The funder has some of the privileged material generated in the proceedings and, in particular, for the purposes of the FDR hearing. It sought the court’s permission to admit at the set-aside hearing without prejudice offers and other materials from the FDR.

Roberts J said there was “no doubt” that the husband was aggrieved at the level of costs incurred by the wife.

“He is particularly concerned that a significant element of the debt due to Q has accrued as a result of costs which he perceives to have been run up unreasonably in the context of the defended Children Act proceedings.

“He has made it quite plain through Mr Todd QC that he does not consider that Q is entitled to any protection or preferential status within these proceedings.

“It does not need an invasion of the privileged FDR material to reach a tentative conclusion that this may (not must) have been one of the drivers for structuring the settlement proposals in terms of the offer accepted by the wife.”

Roberts J said the privilege was “clearly engaged” even though it was a private FDR arranged by the parties outside the context of a court-listed FDR appointment. There was no good reason to draw a distinction between the two.

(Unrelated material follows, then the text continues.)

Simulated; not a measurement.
{"formula": "La2Fe3Al9", "space_group": "C2/c", "property": "plasma frequency and Fermi velocity", "method": {"name": "r²SCAN", "program": "The DFT code and BoltzTraP2 26.3.1", "known_error": "In our tests on 28 metals, its plasma frequencies missed the measured ones by 13% in the median and were mostly too high, most of all in the magnets Fe and FeSn, at 1.7 and 2.6 times the measured."}, "notes": ["BoltzTraP2 interpolated the bands from 2414 irreducible k-points. The sums over the Fermi surface are at 300 K, without spin–orbit coupling. The plasma frequency is Drude's, unscreened. All electrons are taken to have one mean free path λ, which isn't calculated. Correlations that make electrons heavier are left out.", "These are the figures of the magnetic order that is given, and can change much with that order.", "The remaining notes are on the crystal's structure and ground state.", "r²SCAN puts the magnetic metals Cr, Fe and Co too low in energy beside many of their compounds, so one that has been made can seem unstable, most of all where that element is among its competing phases.", "A non-collinear magnetic order, of which none was calculated, may be lower.", "r²SCAN can give a metal moments that are too large, or that the real one lacks, and can choose the wrong order."], "values": {"plasma_frequency_eV": 2.0, "rms_fermi_velocity_1e5_m_per_s": 2.33, "resistivity_times_mean_free_path_1e-16_ohm_m2": 31.9, "lowest_plasma_frequency_eV": 1.62, "highest_plasma_frequency_eV": 2.25, "resistivity_times_mean_free_path_along_best_axis_1e-16_ohm_m2": 27.2, "resistivity_times_mean_free_path_along_worst_axis_1e-16_ohm_m2": 43.7, "spin_polarisation_of_current_percent": 7}, "structure": {"cell": {"a": 13.363, "b": 7.516, "c": 10.73, "beta": 114.75}, "sites": [["La", "8f", 0.17, 0.0798, 0.2468], ["Fe", "4c", 0.25, 0.25, 0], ["Fe", "8f", 0.0834, 0.2379, 0.5027], ["Al", "4e", 0, 0.3659, 0.25], ["Al", "8f", 0.0612, 0.0926, 0.9266], ["Al", "8f", 0.0938, 0.4186, 0.0386], ["Al", "8f", 0.1008, 0.3219, 0.7474], ["Al", "8f", 0.2211, 0.4173, 0.4353]], "relaxed_in": "r²SCAN", "starting_structure": "a calculated one from the Alexandria database"}, "ground_state": {"method": "r²SCAN", "program": "dft", "energy_above_hull_meV_per_atom": 94, "magnetic_order": "ferrimagnetic"}, "notes_on_the_results": {"notes": ["The plasma frequency is 2.25 eV along b, 2.07 at 9° from a and 1.62 at 9° from the normal to the ab plane, with a root mean square of 2.00.", "The resistivity times λ is 27.2 × 10⁻¹⁶ Ω m² along b, 29.1 at 11° from a and 43.7 at 11° from the normal to the ab plane, with a harmonic mean of 31.9.", "The mean plasma frequency is 1.46 eV for the majority spin and 1.36 eV for the minority spin, which add in squares. In these sums the two spins have 0.18 and 0.31 states per eV and atom, with root-mean-square velocities of 2.85 and 1.99 × 10⁵ m/s. With one relaxation time, the current's spin polarisation is 7%, in favour of the majority spin."]}, "run_times": {"this_property": ["r²SCAN single point with band energies, 16 runs (28 atoms, 196 k-points, spin-polarised): from 63 s (bands at 403 k-points) to 4.7 min (bands at 402 k-points) on 16 vCPUs, summing to 38 min.", "BoltzTraP2, band interpolation and Boltzmann transport, 5 runs (28 atoms): from 4 s (22 bands, 128 irreducible k-points) to 28 s (22 bands, 2,414 irreducible k-points) on 4 vCPUs (AMD EPYC), summing to 55 s.", "Together these used 10 vCPU-hours."]}}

“Such are the demands on the court system that timely settlements would not be achieved if every case had to take its place in the queue to secure oversight by a full-time judge of the division or a s.9 deputy authorised to sit in financial remedy disputes,” she said.

The judge highlighted the importance of the policy underpinning paragraph 6.2: “The entire system of FDR-resolution would cease to run as efficiently as it does if negotiations and discussions, often taking place over several days in a complex case, were at risk of being opened up to wider scrutiny as teams of lawyers picked over which aspects of those discussions and/or the written material generated for the FDR might be admissible for purposes unconnected with those negotiations.”

Equally, she acknowledged that Q’s success in the set-aside application “might well be facilitated in part” by the release of the privileged material.

But she said there was “already a wealth of material open to the court on that occasion (including the specific terms of settlement reached) which is either a matter of record or which is available as part of the evidence which has already been collected for the purposes of disclosure in the financial remedy proceedings”.

The absence of the privileged material would not “prevent or inhibit a full and proper consideration of Q’s claims”, she concluded.